Last week I had one of those days. You know the kind. It was the sort of afternoon where you think you are going to glide through just fine until dinner time and end up hidden away in the bathroom with a bar of dark chocolate with sea salt for comfort. This day had flattened me and cut right through all my firewalls. I was wrestling long and hard in a throw of words with one of my girls. We were grating on each other, wearing one another down. She expressed her frustration with an eye roll here, a murmur there, and I over-corrected, under appreciated and became all together critical of everything she was up to. In the moment though, I just felt right, I wanted her to yield, to bend ... I wasn't about to be satisfied until she let me control her. Naturally, while clutching my chocolate and holding on for my dear emotional life, I phoned my husband and spilled out all my guts. "Wow, honey. It sounds like you could use a date." Yes! Whisk me away from here, where shall we go? I'll make the reservation! Oh wait. He meant with our daughter.

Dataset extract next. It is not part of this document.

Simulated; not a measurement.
{"formula": "Lu5Sn3O", "space_group": "I4/mcm", "property": "orbital make-up of the electronic states", "method": {"name": "r²SCAN, with Löwdin's projections of the states", "program": "our DFT code", "known_error": "In our tests on 61 crystals, our DFT code and VASP agreed within 0.05 eV on a centre and 1 point on a share nine times in ten, but another choice of orbitals often changes a share by 10 to 60% of itself, and typically moves a centre by 0.1 eV, or by 0.3 for an early metal's d and 0.7 for a metal's p."}, "notes": ["Our DFT code projects the states on free atoms' orbitals, made orthogonal by Löwdin's method, and our own script averages over energy, so counts and shares are approximate.", "A shell's centre is the mean energy of the middle 80% of its filled states, over all its element's atoms, and its marks are the means around their 10% and 90% points. Its count includes its share of the bonds, so a formally empty shell has one too.", "What a shell has below the lowest energy that is counted, as in the 2s bands of N, O and F, is left out, so its count can be short.", "Energies are from the Fermi level, and states are counted down to −12 eV, or −17 for Sn 5s. A shell may have gaps between its marks, so its centre is a mean and needn't be a level. Weight in a distant band can pull a mark far out, and the centre too.", "Densities of states are of both spins, and are converged to about 5%, except beside narrow peaks and in dips. Those at the Fermi level are averaged over about 0.1 eV, so beside a steep edge they take in its tail.", "The rest of the states lies in shells that aren't named, such as most elements' outer s, or in no orbital, as between the atoms. Most metals' empty p shells aren't projected on, so their neighbours' counts and shares take in part of that weight.", "The d shell of Lu is wide enough to take in part of the neighbours' states, so its weight in the filled states and at the Fermi level can be too high.", "r²SCAN puts Lu's filled 4f levels too high, so their centre is too shallow.", "These states are calculated without spin–orbit coupling, which would split Lu 4f and Sn 5p."], "caution": "The crystal's structure or ground state is in some doubt; see the notes after the results.", "structure": {"cell": {"a": 7.97, "c": 13.491}, "sites": [["Lu", "4c", 0, 0, 0], ["Lu", "16l", 0.1508, 0.6508, 0.1499], ["Sn", "4a", 0, 0, 0.25], ["Sn", "8h", 0.353, 0.853, 0], ["O", "4b", 0, 0.5, 0.25]], "relaxed_in": "r²SCAN", "starting_structure": "a guess, made by putting other elements into another crystal's structure, and relaxing or resizing it with learned potentials"}, "values": {"filled_shells": {"Lu 5d": {"electrons_per_atom": 2.0, "centre_eV": -2.87, "lower_mark_eV": -7.4, "upper_mark_eV": -0.5}, "Lu 4f": {"electrons_per_atom": 14.0, "centre_eV": -5.5, "lower_mark_eV": -5.6, "upper_mark_eV": -5.4}, "Sn 5s": {"electrons_per_atom": 1.3, "centre_eV": -7.89, "lower_mark_eV": -9.1, "upper_mark_eV": -5.3}, "Sn 5p": {"electrons_per_atom": 3.2, "centre_eV": -2.52, "lower_mark_eV": -4.6, "upper_mark_eV": -1.1}, "O 2p": {"electrons_per_atom": 4.8, "centre_eV": -6.45, "lower_mark_eV": -6.9, "upper_mark_eV": -4.6}}, "states_at_the_fermi_level_per_eV_per_atom": 0.39, "mean_states_per_eV_per_atom_in_ranges_from_the_fermi_level": {"−1.5 to 0 eV": 0.36, "−0.3 to 0 eV": 0.34, "0 to 0.3 eV": 0.47, "0 to 1.5 eV": 0.59}, "shares_at_the_fermi_level_percent": {"Lu 5d": 83, "Sn 5p": 8, "O 2p": 1, "Sn 5s": 1, "the rest": 8}, "states_at_the_fermi_level_per_eV_per_atom_of_its_element": {"Lu 5d": 0.58, "Lu 4f": 0.001, "Sn 5s": 0.008, "Sn 5p": 0.089, "O 2p": 0.031}}, "ground_state": {"method": "r²SCAN", "program": "our DFT code", "energy_above_hull_meV_per_atom": 0, "magnetic_order": "ferromagnetic", "kind_of_order_is_decided_in_this_method": false}, "notes_on_the_results": {"notes": ["Within 1.5 eV of the Fermi level the density of states, per eV and atom and averaged over about 0.1 eV, is highest (0.74) at +0.40 eV. Within 1.5 eV of the Fermi level it is lowest (0.26) at −0.35 eV.", "The remaining notes are on the crystal's structure and ground state.", "The magnetic order is undecided, since a rougher run with opposed spins, which are slight within the atomic spheres, ended near or below parallel spins and wasn't followed up. DFT often gives a metal weak moments that the real one lacks, so this one's may not be real."]}, "run_times": {"this_property": ["Our DFT code, r²SCAN single point with density of states (18 atoms, 6×6×6 k-mesh, 10×10×10 k-mesh for the density of states, spin-polarised): 3.4 min on 16 vCPUs (AMD EPYC)."]}}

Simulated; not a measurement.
{"formula": "Ba2Y2O5", "space_group": "C2/m", "property": "point defect", "of": {"defect": "K on Ba's site"}, "method": {"name": "HSE06 supercell at one k-point, with the atoms held where r²SCAN left them after a search in PBEsol, and corrected for its size", "program": "VASP 6.6.1, with our DFT code for the band gap and the permittivities, and pydefect 0.10.1 for the correction", "known_error": "Only two deep acceptors' levels were checked, which were 0.06 and 0.13 eV deeper than measured; it binds localised holes less deeply than our study in r²SCAN, by up to 2 eV in the widest gaps."}, "notes": ["Charges from +3 to −1 were calculated, in a supercell of 72 atoms whose images lie 11.1 Å apart. There, at one mean-value k-point, away from Γ, VASP relaxed 15 defect structures with PBEsol, and then, with r²SCAN, the best at each charge that the defect held. A relaxation stops, often at its first step in the second functional, once it is predicted to gain under 4 meV more in the first or 8 meV in the second, and that gain is counted. One that runs out of steps may have up to 50 meV left. The size correction (after Kumagai and Oba) uses a static permittivity of 13.9 to 19.9 by axis.", "This K has no valence electron left to give once the defect's charge is −1, so at +1 the further holes are on the host's atoms. Only the nearest neighbours are listed, so longer bonds may be left out.", "The remaining notes are on the crystal's structure and ground state.", "The gap in r²SCAN is typically 20 to 30% too narrow, by our tests."], "caution": "Some of these results are doubtful; see the notes after them.", "structure": {"cell": {"a": 12.346, "b": 4.299, "c": 7.082, "beta": 123.71}, "sites": [["Ba", "4i", 0.3702, 0, 0.0214], ["Y", "4i", 0.1125, 0, 0.4132], ["O", "2a", 0, 0, 0], ["O", "4i", 0.1133, 0, 0.7265], ["O", "4i", 0.3442, 0, 0.6188]], "relaxed_in": "r²SCAN", "starting_structure": "a calculated one from the Alexandria database"}, "values": {"host_band_gap_eV": 4.35, "stable_charges": [1, -1], "further_charges_may_be_stable": true, "transition_levels": [{"charges": "+1/-1", "above_valence_band_eV": 0.65, "below_conduction_band_eV": 3.7}]}, "ground_state": {"method": "r²SCAN", "program": "our DFT code", "energy_above_hull_meV_per_atom": 56, "magnetic_order": "none"}, "notes_on_the_results": {"notes": ["VASP then ran HSE06 on three of the defect's structures and on the perfect cell, with the atoms held. Those are the states that were stable in r²SCAN or might become so, and the hybrid hasn't tested any other charge. The valence-band top is the perfect cell's highest level, moved by r²SCAN's step from its k-point to the true top, and the gap of 4.3 eV is HSE06's by our DFT code.", "As the Fermi level rises through the gap, the defect's charge goes from +1 to −1. (+1/−1) lies 0.65 eV above the valence-band top and 3.70 eV below the conduction-band bottom. It takes more than one electron at once, but there the charge 0 lies 0.03 eV higher, so near that a negative U isn't shown.", "Counting from the valence-band top, the study from r²SCAN's energies, in the same gap, has (+1/0) unsettled at 0.13 eV; (0/−1) at 0.90 eV. That study's energy at a charge of 0 isn't plain r²SCAN's, whose self-interaction tends to spread a carrier. The trapped hole's energy is taken from its orbital, as calculated in the same structure without that carrier.", "At a charge of −1, it has 7 O at 2.74 to 3.00 Å and 1 Ba at 3.28 Å, where Ba had 7 O at 2.66 to 2.99 Å and 1 Ba at 3.38 Å. At a charge of +1, it has 7 O at 2.77 to 3.08 Å and 1 Ba at 3.37 Å, where Ba had 7 O at 2.66 to 2.99 Å and 1 Ba at 3.38 Å, and one O atom has moved 0.9 Å off its site, and two O have formed a bond of 1.54 Å.", "At a charge of +1, HSE06 leaves a force of 0.9 eV/Å, net of any in the perfect cell, on an atom, so that state might gain up to some tenths of an eV by relaxing. With self-interaction taken out, the study in r²SCAN traps a hole 0.90 eV from the valence-band top, at a charge of 0. Methods can differ by half an eV or more on such a carrier, even on one structure.", "HSE06 often makes so wide a gap too narrow, by a few tenths of an eV or, in the widest, by over 2 eV, so levels may lie further from one edge or both than is given, and one just inside the true gap may be missed.", "The remaining notes are on the crystal's structure and ground state.", "Another structure of this formula, one built by analogy in space group Pbam, lies 5 meV per atom below the crystal."]}, "run_times": {"this_property": ["Our DFT code, r²SCAN single point (9 atoms, 72 k-points): 7 s on 4 vCPUs (Intel Xeon Platinum 8488C).", "Our DFT code, HSE06 single point with band energies (9 atoms, 36 k-points, bands at 3 k-points): 29 s on 16 vCPUs (AMD EPYC).", "Our DFT code, r²SCAN single point with band energies (9 atoms, 135 k-points, bands at 4 k-points): 6 s on 4 vCPUs (AMD EPYC 9R45).", "Our DFT code, r²SCAN DFPT Γ-point phonons, permittivity and Born charges with their ground state (9 atoms, 72 k-points, further k-points of its own for the field's response): 19 s on 16 vCPUs (AMD EPYC).", "pydefect, finite-size charge corrections, 25 runs: 2 to 3 s each on 4 vCPUs, summing to 60 s.", "Its runs, timed or not, include those on the perfect crystal, and the semilocal search for the defect's structures."]}}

His words rang true. Since each of our children was a toddler, I've found that when I begin to become irritated, when I'm easily offended or grasping for their ear, its an indication that we could both benefit from some focused time together. Our children know when we are over-tired, they can sense when we are frustrated with them or when our communication has been out of tune. The disconnect can be felt deeply by their little hearts.
It is in these moments that we are called to initiate restoration and love -- to show our children they are our priority and to speak out with our words and actions that they are special to us.